___ Document excerpt ___

We agree with the analyses provided by the Fifth and Sixth Circuits in cases analogous to the instant case before us. The Sixth Circuit in Guzman, 75 F.3d 1090, and the Fifth Circuit, in Lovell, 849 F.2d 910, and Viera, 644 F.2d 509, each concluded that police officers’ manipulation of the outside of luggage did not invade the owners’ reasonable privacy interests.8 As in those cases, the feeling and pressing of McDonald’s bags that the police officers undertook in the present ease was nothing more than McDonald might expect from others, bus employees as well as passengers on the bus, moving luggage to adjust, remove, or make room for their baggage. The dissent argues that Guzman, Lovell, and Viera are distinguishable on the ground that they involved contact that was less obtrusive than that involved in the *1327present case.9 We disagree with the dissent’s characterization of Detective Cotton’s contact with McDonald’s luggage as beyond the sort of occasional touching that a person expects hand luggage to endure in an overhead rack. Officer Cotton’s touching of the luggage was no more intrusive than the now routine x-raying of all carry-on luggage at airports (and the increasingly routine x-ray-ing of bags at public buildings), a technique that in a real sense allows one to “see” into the luggage without opening it. As the district court aptly observed, “[a]ny person who has travelled on a common carrier knows that luggage placed in an overhead compartment is always at the mercy of all people who want to rearrange or move previously placed luggage in order to squeeze additional luggage into the compartment or remove previously placed luggage.” Memorandum Entry at 5 n. 5.

We hold that the officers’ touching of the bags on the overhead rack did not constitute a search because McDonald did not have a legitimate expectation that her luggage left in such place would not be handled by others.10 The district court therefore did not err in denying McDonald’s motion to suppress the evidence.

___

## [The problem]
According to the court opinion on the touching of McDonald's luggage, which ruling by the district court was not an error?

___ Collected data ___

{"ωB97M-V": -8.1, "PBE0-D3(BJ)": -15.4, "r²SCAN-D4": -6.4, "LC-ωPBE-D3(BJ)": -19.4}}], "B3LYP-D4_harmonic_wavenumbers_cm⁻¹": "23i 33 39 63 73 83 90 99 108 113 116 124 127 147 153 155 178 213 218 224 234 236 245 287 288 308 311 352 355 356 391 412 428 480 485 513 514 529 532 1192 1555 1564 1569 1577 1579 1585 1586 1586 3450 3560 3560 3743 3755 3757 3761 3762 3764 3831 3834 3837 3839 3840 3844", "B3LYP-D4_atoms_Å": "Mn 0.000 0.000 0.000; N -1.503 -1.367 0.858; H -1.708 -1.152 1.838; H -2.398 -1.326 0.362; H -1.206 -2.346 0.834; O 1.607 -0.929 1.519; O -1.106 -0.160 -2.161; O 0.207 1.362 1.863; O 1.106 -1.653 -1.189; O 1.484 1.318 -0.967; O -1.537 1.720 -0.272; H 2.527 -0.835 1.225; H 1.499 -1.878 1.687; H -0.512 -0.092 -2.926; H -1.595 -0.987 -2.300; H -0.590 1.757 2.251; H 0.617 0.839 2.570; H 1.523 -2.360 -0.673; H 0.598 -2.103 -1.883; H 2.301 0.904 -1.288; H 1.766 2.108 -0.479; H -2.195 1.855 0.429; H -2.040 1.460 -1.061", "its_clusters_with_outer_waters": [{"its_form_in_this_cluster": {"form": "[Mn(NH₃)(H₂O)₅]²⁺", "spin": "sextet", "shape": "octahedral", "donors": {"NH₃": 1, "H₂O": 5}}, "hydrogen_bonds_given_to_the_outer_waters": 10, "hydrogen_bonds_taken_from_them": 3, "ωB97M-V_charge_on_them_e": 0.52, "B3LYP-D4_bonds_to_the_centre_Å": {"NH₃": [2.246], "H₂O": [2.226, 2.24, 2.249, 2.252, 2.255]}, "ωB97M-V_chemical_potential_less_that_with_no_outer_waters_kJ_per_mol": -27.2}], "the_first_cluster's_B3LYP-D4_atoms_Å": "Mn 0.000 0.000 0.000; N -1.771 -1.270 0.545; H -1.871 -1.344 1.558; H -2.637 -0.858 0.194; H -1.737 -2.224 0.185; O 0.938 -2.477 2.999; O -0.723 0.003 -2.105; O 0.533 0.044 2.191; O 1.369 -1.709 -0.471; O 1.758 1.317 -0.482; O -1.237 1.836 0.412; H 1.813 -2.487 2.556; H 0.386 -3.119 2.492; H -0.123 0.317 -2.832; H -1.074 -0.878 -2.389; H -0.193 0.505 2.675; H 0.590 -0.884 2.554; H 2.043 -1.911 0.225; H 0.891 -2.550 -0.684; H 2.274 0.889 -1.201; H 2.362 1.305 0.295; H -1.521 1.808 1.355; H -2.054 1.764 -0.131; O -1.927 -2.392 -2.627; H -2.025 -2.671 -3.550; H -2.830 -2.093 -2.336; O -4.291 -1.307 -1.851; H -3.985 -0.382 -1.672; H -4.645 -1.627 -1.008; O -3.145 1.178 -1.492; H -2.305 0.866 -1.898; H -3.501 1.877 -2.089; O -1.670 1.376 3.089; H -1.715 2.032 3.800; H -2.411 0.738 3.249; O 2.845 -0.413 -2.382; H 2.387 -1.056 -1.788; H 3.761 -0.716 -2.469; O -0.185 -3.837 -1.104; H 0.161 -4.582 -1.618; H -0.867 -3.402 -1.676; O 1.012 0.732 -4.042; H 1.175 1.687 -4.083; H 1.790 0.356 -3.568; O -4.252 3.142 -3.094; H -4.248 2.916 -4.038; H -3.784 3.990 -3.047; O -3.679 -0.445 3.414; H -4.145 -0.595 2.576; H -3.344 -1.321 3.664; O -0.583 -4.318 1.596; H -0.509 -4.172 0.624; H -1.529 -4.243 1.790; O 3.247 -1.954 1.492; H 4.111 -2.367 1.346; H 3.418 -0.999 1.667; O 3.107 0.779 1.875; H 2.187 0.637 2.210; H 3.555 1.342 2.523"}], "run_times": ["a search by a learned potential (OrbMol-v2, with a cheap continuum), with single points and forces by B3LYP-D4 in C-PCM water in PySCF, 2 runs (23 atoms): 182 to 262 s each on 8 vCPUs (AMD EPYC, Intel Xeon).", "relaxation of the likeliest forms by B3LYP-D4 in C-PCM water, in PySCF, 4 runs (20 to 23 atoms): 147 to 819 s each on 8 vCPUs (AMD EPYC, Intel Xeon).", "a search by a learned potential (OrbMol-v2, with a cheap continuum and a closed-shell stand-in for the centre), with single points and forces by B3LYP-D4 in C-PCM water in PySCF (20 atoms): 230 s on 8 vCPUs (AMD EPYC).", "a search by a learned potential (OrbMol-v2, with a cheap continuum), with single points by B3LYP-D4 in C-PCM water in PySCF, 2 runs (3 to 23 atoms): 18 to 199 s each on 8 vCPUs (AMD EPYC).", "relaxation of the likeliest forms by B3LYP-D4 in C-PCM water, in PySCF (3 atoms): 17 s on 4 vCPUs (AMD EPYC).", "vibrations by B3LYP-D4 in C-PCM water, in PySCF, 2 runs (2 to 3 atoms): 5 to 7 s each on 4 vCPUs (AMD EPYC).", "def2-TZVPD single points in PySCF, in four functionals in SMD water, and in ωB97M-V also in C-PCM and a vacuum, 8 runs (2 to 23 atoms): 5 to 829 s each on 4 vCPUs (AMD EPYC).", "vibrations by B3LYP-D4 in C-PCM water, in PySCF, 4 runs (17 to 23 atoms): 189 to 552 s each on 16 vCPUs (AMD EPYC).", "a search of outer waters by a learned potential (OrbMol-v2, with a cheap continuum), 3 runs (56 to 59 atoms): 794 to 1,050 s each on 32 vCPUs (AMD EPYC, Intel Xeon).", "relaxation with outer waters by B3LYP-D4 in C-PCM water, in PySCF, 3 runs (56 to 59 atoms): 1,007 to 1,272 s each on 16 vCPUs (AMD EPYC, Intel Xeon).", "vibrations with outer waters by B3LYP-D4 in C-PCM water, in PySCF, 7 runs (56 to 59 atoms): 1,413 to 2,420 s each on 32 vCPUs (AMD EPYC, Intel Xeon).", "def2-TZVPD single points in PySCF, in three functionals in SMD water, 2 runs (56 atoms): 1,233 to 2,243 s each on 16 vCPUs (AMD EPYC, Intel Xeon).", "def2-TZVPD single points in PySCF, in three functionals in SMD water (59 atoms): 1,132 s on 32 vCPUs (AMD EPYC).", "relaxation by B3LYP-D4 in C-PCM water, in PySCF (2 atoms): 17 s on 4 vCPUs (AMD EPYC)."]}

___

## [Written answer]
The denial of McDonald's motion to suppress the evidence.